World Wide West is one small answer to our illness (née apocalypse, crisis), a beauty made of the material we think is eclipsing us: its theme of ruin, its Western reinvention impulse, as if the fog muddling the wild oats each morning might wash clean our rusting foundation.
“I have great nostalgia for the future,” Sorkin goes on, and I feel this in World Wide West’s cross-section, as well as in its Domain Hoarding Self-Help Group, where one self-professed addict said, “I feel like I owe [my unused domain names] something, like the least I can do is make something of them.”
As participants departed World Wide West on Sunday, organizers shouted to their cars “take care! Do take care!” their tone landing somewhere between admonition and tenderness. We were, after all, near steep drop-offs and dangerous riptides, and any of us might be prone to texting while driving.
4
World Wide West did not restore my faith in technology’s inimitable progress, nor assuage my critiques of digital culture. Of course, tech start-ups, too, go “off the grid” for the weekend, bring in mindfulness experts and outdoors people to lead employees in bonding exercises and skills for collecting the scattered mind. World Wide West evokes this, in the way participants said they felt “refreshed” afterwards and “ready to make things again.”

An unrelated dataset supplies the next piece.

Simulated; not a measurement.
{"formula": "SbSI", "space_group": "Pnma", "property": "cell", "units": {"volume": "Å³ per atom", "a": "Å", "b": "Å", "c": "Å"}, "notes": ["The measured volume is a single paper's, mostly at room temperature, and other papers' can differ from it by 1 or 2%.", "A calculated cell leaves out zero-point and thermal expansion, unless its method names them.", "The starting structure is a measured one from the Crystallography Open Database, with 12 atoms in the primitive cell.", "A method without structure_from relaxed the crystal itself. Its time sums all of its runs on this crystal, with any search of magnetic orders. A method with structure_from starts from that ground state, whose runs its time leaves out, and so does one with relaxed_again_from, which then relaxes the crystal by its own method. Runs on elements and free atoms, which many crystals share, are mostly left out too. Machines differ, so like runs' times can differ severalfold. K-points are counted before symmetry."], "caution": "Some of these results are doubtful; see the notes after them.", "measured": [{"quantity": "volume", "value": 29.49, "conditions": "at an unlisted temperature", "source": "Kikuchi et al., Journal of the Physical Society of Japan 23, 337, 1967; COD 1537520"}, {"quantity": "a", "value": 8.52, "conditions": "at an unlisted temperature", "source": "Kikuchi et al., Journal of the Physical Society of Japan 23, 337, 1967; COD 1537520"}, {"quantity": "b", "value": 4.1, "conditions": "at an unlisted temperature", "source": "Kikuchi et al., Journal of the Physical Society of Japan 23, 337, 1967; COD 1537520"}, {"quantity": "c", "value": 10.13, "conditions": "at an unlisted temperature", "source": "Kikuchi et al., Journal of the Physical Society of Japan 23, 337, 1967; COD 1537520"}], "calculated": {"the local density approximation": [{"method": "LDA", "program": "our DFT code", "values": {"volume": 27.57, "a": 8.294, "b": 4.014, "c": 9.937}, "minus_measured": {"volume": -1.92, "a": -0.226, "b": -0.086, "c": -0.193}, "volume_above_measured_percent": -6.5, "vCPU_hours": 0.35, "longest_run": "Our DFT code, LDA relaxation (12 atoms, 36 k-points, 14 steps): 2.2 min on 4 vCPUs (AMD EPYC)"}], "GGAs": [{"method": "AM05", "program": "VASP 6.6.1", "values": {"volume": 32.22, "a": 8.785, "b": 4.048, "c": 10.87}, "minus_measured": {"volume": 2.73, "a": 0.265, "b": -0.052, "c": 0.74}, "volume_above_measured_percent": 9.3}, {"method": "BLYP", "program": "our DFT code", "caution": "Some of these results are doubtful; see the notes after them.", "values": {"volume": 56.39}, "minus_measured": {"volume": 26.9}, "volume_above_measured_percent": 91.2, "vCPU_hours": 0.66, "longest_run": "Our DFT code, BLYP relaxation, unconverged (12 atoms, 36 k-points, 30 steps): 6.4 min on 4 vCPUs (Intel Xeon)"}, {"method": "PBE", "program": "VASP 6.6.1", "values": {"volume": 34.34, "a": 9.1, "b": 4.12, "c": 10.993}, "minus_measured": {"volume": 4.85, "a": 0.58, "b": 0.02, "c": 0.863}, "volume_above_measured_percent": 16.5}, {"method": "PBE", "program": "our DFT code", "values": {"volume": 33.99, "a": 9.061, "b": 4.118, "c": 10.931}, "minus_measured": {"volume": 4.5, "a": 0.541, "b": 0.018, "c": 0.801}, "volume_above_measured_percent": 15.3, "vCPU_hours": 0.27, "longest_run": "Our DFT code, PBE relaxation (12 atoms, 36 k-points, 15 steps): 98 s on 4 vCPUs (Intel Xeon)"}, {"method": "PBEsol", "program": "our DFT code", "values": {"volume": 28.97, "a": 8.462, "b": 4.038, "c": 10.173}, "minus_measured": {"volume": -0.52, "a": -0.058, "b": -0.062, "c": 0.043}, "volume_above_measured_percent": -1.8, "vCPU_hours": 0.38, "longest_run": "Our DFT code, PBEsol relaxation (12 atoms, 36 k-points, 12 steps): 2.9 min on 4 vCPUs (Intel Xeon)"}, {"method": "PBEsol", "program": "VASP 6.6.1", "values": {"volume": 28.99, "a": 8.468, "b": 4.037, "c": 10.176}, "minus_measured": {"volume": -0.5, "a": -0.052, "b": -0.063, "c": 0.046}, "volume_above_measured_percent": -1.7}, {"method": "revPBE", "program": "our DFT code", "caution": "Some of these results are doubtful; see the notes after them.", "values": {"volume": 52.24, "a": 12.187, "b": 4.213, "c": 12.21}, "minus_measured": {"volume": 22.75, "a": 3.667, "b": 0.113, "c": 2.08}, "volume_above_measured_percent": 77.2, "vCPU_hours": 0.77, "longest_run": "Our DFT code, revPBE relaxation, unconverged (12 atoms, 36 k-points, 30 steps): 7.0 min on 4 vCPUs (AMD EPYC)"}, {"method": "RPBE", "program": "our DFT code", "caution": "Some of these results are doubtful; see the notes after them.", "values": {"volume": 48.59, "a": 11.596, "b": 4.226, "c": 11.898}, "minus_measured": {"volume": 19.1, "a": 3.076, "b": 0.126, "c": 1.768}, "volume_above_measured_percent": 64.8, "vCPU_hours": 0.64, "longest_run": "Our DFT code, RPBE relaxation, unconverged (12 atoms, 36 k-points, 30 steps): 6.2 min on 4 vCPUs (AMD EPYC)"}], "GGAs with dispersion forces": [{"method": "BEEF-vdW", "program": "VASP 6.6.1", "values": {"volume": 34.66, "a": 9.138, "b": 4.164, "c": 10.931}, "minus_measured": {"volume": 5.17, "a": 0.618, "b": 0.064, "c": 0.801}, "volume_above_measured_percent": 17.5}, {"method": "optB86b-vdW", "program": "VASP 6.6.1", "values": {"volume": 29.74, "a": 8.527, "b": 4.081, "c": 10.258}, "minus_measured": {"volume": 0.25, "a": 0.007, "b": -0.019, "c": 0.128}, "volume_above_measured_percent": 0.9}, {"method": "optB88-vdW", "program": "VASP 6.6.1", "values": {"volume": 30.76, "a": 8.654, "b": 4.116, "c": 10.363}, "minus_measured": {"volume": 1.27, "a": 0.134, "b": 0.016, "c": 0.233}, "volume_above_measured_percent": 4.3}, {"method": "PBE+D3", "program": "our DFT code", "values": {"volume": 28.89, "a": 8.447, "b": 4.061, "c": 10.106}, "minus_measured": {"volume": -0.6, "a": -0.073, "b": -0.039, "c": -0.024}, "volume_above_measured_percent": -2.0, "vCPU_hours": 0.29, "longest_run": "Our DFT code, PBE+D3 relaxation (12 atoms, 36 k-points, 13 steps): 76 s on 4 vCPUs (Intel Xeon)"}, {"method": "rev-vdW-DF2", "program": "VASP 6.6.1", "values": {"volume": 29.9, "a": 8.543, "b": 4.089, "c": 10.272}, "minus_measured": {"volume": 0.41, "a": 0.023, "b": -0.011, "c": 0.142}, "volume_above_measured_percent": 1.4}, {"method": "revPBE+D3", "program": "our DFT code", "values": {"volume": 27.76, "a": 8.305, "b": 4.046, "c": 9.915}, "minus_measured": {"volume": -1.73, "a": -0.215, "b": -0.054, "c": -0.215}, "volume_above_measured_percent": -5.8, "vCPU_hours": 0.34, "longest_run": "Our DFT code, revPBE+D3 relaxation (12 atoms, 36 k-points, 13 steps): 2.1 min on 4 vCPUs (AMD EPYC)"}, {"method": "rVV10", "program": "VASP 6.6.1", "values": {"volume": 31.08, "a": 8.65, "b": 4.15, "c": 10.388}, "minus_measured": {"volume": 1.59, "a": 0.13, "b": 0.05, "c": 0.258}, "volume_above_measured_percent": 5.4}, {"method": "vdW-DF-cx", "program": "VASP 6.6.1", "values": {"volume": 28.84, "a": 8.437, "b": 4.056, "c": 10.113}, "minus_measured": {"volume": -0.65, "a": -0.083, "b": -0.044, "c": -0.017}, "volume_above_measured_percent": -2.2}, {"method": "vdW-DF2", "program": "VASP 6.6.1", "values": {"volume": 35.11, "a": 9.111, "b": 4.275, "c": 10.815}, "minus_measured": {"volume": 5.62, "a": 0.591, "b": 0.175, "c": 0.685}, "volume_above_measured_percent": 19.1}, {"method": "vdW-DF3-opt2", "program": "VASP 6.6.1", "values": {"volume": 29.48, "a": 8.512, "b": 4.083, "c": 10.179}, "minus_measured": {"volume": -0.01, "a": -0.008, "b": -0.017, "c": 0.049}, "volume_above_measured_percent": 0.0}], "meta-GGAs": [{"method": "LAK", "program": "VASP 6.6.1", "values": {"volume": 33.6, "a": 9.085, "b": 4.189, "c": 10.596}, "minus_measured": {"volume": 4.11, "a": 0.565, "b": 0.089, "c": 0.466}, "volume_above_measured_percent": 14.0}, {"method": "MS2", "program": "VASP 6.6.1", "values": {"volume": 31.38, "a": 8.696, "b": 4.072, "c": 10.634}, "minus_measured": {"volume": 1.89, "a": 0.176, "b": -0.028, "c": 0.504}, "volume_above_measured_percent": 6.4}, {"method": "OFR2", "program": "VASP 6.6.1", "values": {"volume": 29.85, "a": 8.619, "b": 4.056, "c": 10.246}, "minus_measured": {"volume": 0.36, "a": 0.099, "b": -0.044, "c": 0.116}, "volume_above_measured_percent": 1.2}, {"method": "r²SCAN", "program": "our DFT code", "values": {"volume": 31.87, "a": 8.894, "b": 4.11, "c": 10.46}, "minus_measured": {"volume": 2.38, "a": 0.374, "b": 0.01, "c": 0.33}, "volume_above_measured_percent": 8.1, "vCPU_hours": 0.44, "longest_run": "Our DFT code, r²SCAN relaxation (12 atoms, 36 k-points, 8 steps): 3.0 min on 4 vCPUs (Intel Xeon)"}, {"method": "r²SCAN", "program": "VASP 6.6.1", "values": {"volume": 32.02, "a": 8.854, "b": 4.112, "c": 10.555}, "minus_measured": {"volume": 2.53, "a": 0.334, "b": 0.012, "c": 0.425}, "volume_above_measured_percent": 8.6}, {"method": "r²SCAN", "program": "ABINIT 10.8.3", "values": {"volume": 31.97, "a": 8.854, "b": 4.115, "c": 10.528}, "minus_measured": {"volume": 2.48, "a": 0.334, "b": 0.015, "c": 0.398}, "volume_above_measured_percent": 8.4}, {"method": "r²SCAN+D3", "program": "our DFT code", "values": {"volume": 30.21, "a": 8.66, "b": 4.085, "c": 10.248}, "minus_measured": {"volume": 0.72, "a": 0.14, "b": -0.015, "c": 0.118}, "volume_above_measured_percent": 2.5, "vCPU_hours": 0.81, "longest_run": "Our DFT code, r²SCAN+D3 relaxation (12 atoms, 120 k-points, 4 steps): 1.7 min on 16 vCPUs (Intel Xeon)"}, {"method": "r²SCAN+D4", "program": "our DFT code", "values": {"volume": 30.59, "a": 8.712, "b": 4.091, "c": 10.299}, "minus_measured": {"volume": 1.1, "a": 0.192, "b": -0.009, "c": 0.169}, "volume_above_measured_percent": 3.7, "vCPU_hours": 0.58, "longest_run": "Our DFT code, r²SCAN+D4 relaxation (12 atoms, 36 k-points, 11 steps): 2.5 min on 4 vCPUs (Intel Xeon)"}, {"method": "r²SCAN+rVV10", "program": "our DFT code", "values": {"volume": 30.07, "a": 8.633, "b": 4.087, "c": 10.227}, "minus_measured": {"volume": 0.58, "a": 0.113, "b": -0.013, "c": 0.097}, "volume_above_measured_percent": 2.0, "vCPU_hours": 0.72, "longest_run": "Our DFT code, r²SCAN+rVV10 single point (12 atoms, 36 k-points, spin-polarised): 73 s on 4 vCPUs (Intel Xeon)"}, {"method": "r²SCAN-L", "program": "VASP 6.6.1", "values": {"volume": 31.87, "a": 8.829, "b": 4.11, "c": 10.54}, "minus_measured": {"volume": 2.38, "a": 0.309, "b": 0.01, "c": 0.41}, "volume_above_measured_percent": 8.1}, {"method": "SCAN", "program": "VASP 6.6.1", "values": {"volume": 31.29, "a": 8.761, "b": 4.099, "c": 10.455}, "minus_measured": {"volume": 1.8, "a": 0.241, "b": -0.001, "c": 0.325}, "volume_above_measured_percent": 6.1}], "hybrid functionals": [{"method": "B3LYP", "program": "our DFT code", "caution": "Some of these results are doubtful; see the notes after them.", "values": {"volume": 41.95, "a": 10.131, "b": 4.216, "c": 11.786}, "minus_measured": {"volume": 12.46, "a": 1.611, "b": 0.116, "c": 1.656}, "volume_above_measured_percent": 42.2, "vCPU_hours": 8.1, "longest_run": "Our DFT code, B3LYP relaxation (12 atoms, 20 k-points, 12 steps): 17 min on 16 vCPUs (Intel Xeon)"}, {"method": "HSE06", "program": "our DFT code", "values": {"volume": 32.96, "a": 9.001, "b": 4.087, "c": 10.752}, "minus_measured": {"volume": 3.47, "a": 0.481, "b": -0.013, "c": 0.622}, "volume_above_measured_percent": 11.8, "vCPU_hours": 2.8, "longest_run": "Our DFT code, HSE06 relaxation (12 atoms, 20 k-points, 8 steps): 6.0 min on 16 vCPUs (AMD EPYC)"}, {"method": "HSE06", "program": "VASP 6.6.1", "values": {"volume": 32.2, "a": 9.005, "b": 4.085, "c": 10.503}, "minus_measured": {"volume": 2.71, "a": 0.485, "b": -0.015, "c": 0.373}, "volume_above_measured_percent": 9.2}, {"method": "HSE06+D3", "program": "our DFT code", "values": {"volume": 27.78, "a": 8.324, "b": 4.022, "c": 9.958}, "minus_measured": {"volume": -1.71, "a": -0.196, "b": -0.078, "c": -0.172}, "volume_above_measured_percent": -5.8, "vCPU_hours": 2.3, "longest_run": "Our DFT code, HSE06+D3 relaxation (12 atoms, 20 k-points, 8 steps): 4.7 min on 16 vCPUs (Intel Xeon)"}, {"method": "HSEsol", "program": "our DFT code", "values": {"volume": 29.42, "a": 8.544, "b": 4.036, "c": 10.239}, "minus_measured": {"volume": -0.07, "a": 0.024, "b": -0.064, "c": 0.109}, "volume_above_measured_percent": -0.2, "vCPU_hours": 4.4, "longest_run": "Our DFT code, HSEsol relaxation (12 atoms, 20 k-points, 9 steps): 13 min on 16 vCPUs (AMD EPYC)"}, {"method": "PBE0", "program": "our DFT code", "values": {"volume": 32.73, "a": 8.97, "b": 4.088, "c": 10.711}, "minus_measured": {"volume": 3.24, "a": 0.45, "b": -0.012, "c": 0.581}, "volume_above_measured_percent": 11.0, "vCPU_hours": 4.0, "longest_run": "Our DFT code, PBE0 relaxation (12 atoms, 20 k-points, 9 steps): 10 min on 16 vCPUs (Intel Xeon)"}, {"method": "r²SCAN0", "program": "our DFT code", "values": {"volume": 31.55, "a": 8.856, "b": 4.09, "c": 10.452}, "minus_measured": {"volume": 2.06, "a": 0.336, "b": -0.01, "c": 0.322}, "volume_above_measured_percent": 7.0, "vCPU_hours": 3.0, "longest_run": "Our DFT code, r²SCAN0 relaxation (12 atoms, 20 k-points, 8 steps): 5.8 min on 16 vCPUs (AMD EPYC)"}, {"method": "r²SCANh", "program": "our DFT code", "values": {"volume": 31.81, "a": 8.871, "b": 4.102, "c": 10.489}, "minus_measured": {"volume": 2.32, "a": 0.351, "b": 0.002, "c": 0.359}, "volume_above_measured_percent": 7.9, "vCPU_hours": 2.3, "longest_run": "Our DFT code, r²SCANh relaxation (12 atoms, 20 k-points, 6 steps): 3.9 min on 16 vCPUs (AMD EPYC)"}]}, "notes_on_the_results": {"notes_on_several_methods": [{"methods": ["BLYP", "revPBE", "RPBE", "B3LYP"], "note": "Its relaxation moved far from the starting structure, so its bonding may differ from the real crystal's."}, {"methods": ["BLYP", "revPBE", "RPBE", "B3LYP"], "note": "Its layers, chains or molecules are all but unbound in this functional, so its volume probably depends on where the relaxation stopped."}]}}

There are dangers here: of never escaping capitalism’s compulsion toward productivity, innovation, and pivoting, of following a screen off a cliff to one’s death. But what World Wide West presents best is canvassing the material of digital ruin — the ruined capacity to focus, the ruined earth, a ruined ethics of care — to make things from that ruin itself. We don’t get to throw up our hands in defeat, or pine sentimentally for a Bolinas of the past, especially when so many of us don’t have the privilege to escape for more than a few days at a time — and others of us don’t have that capacity at all.
We don’t want to descend into ruin porn, mused Berdugo at the weekend’s final circle. We need to stay implicated and conscious of where we stand in relation to particular ruins. And I sense that this stance is an underlying project of World Wide West: to be conscious of its — and our — relations.
In her book A Twenty Minute Silence Followed by Applause, Shawn Wen recounts how Marcel Marceau reflected on remaining friends with one of his ex-wives: “In this sense my life is not a failure.” I imagine the mime must have used his multiple complex break-ups as material for scenes. I imagine his stark painted face moving from exaggerated frown to smile as, in the air, he salvaged his relationship with his ex-wife. And I think of the participants at World Wide West who constructed a painting from smashed parts of obsolete computers.
“The world of transformation / is real and not real but trusting,” writes Kyger. I read this as a reminder that in an unstable field one can remain constant with the available material. We might also choose to interpret nostalgia in this way — a necessarily fraught but trusting friendship with the wrecked, the transformed.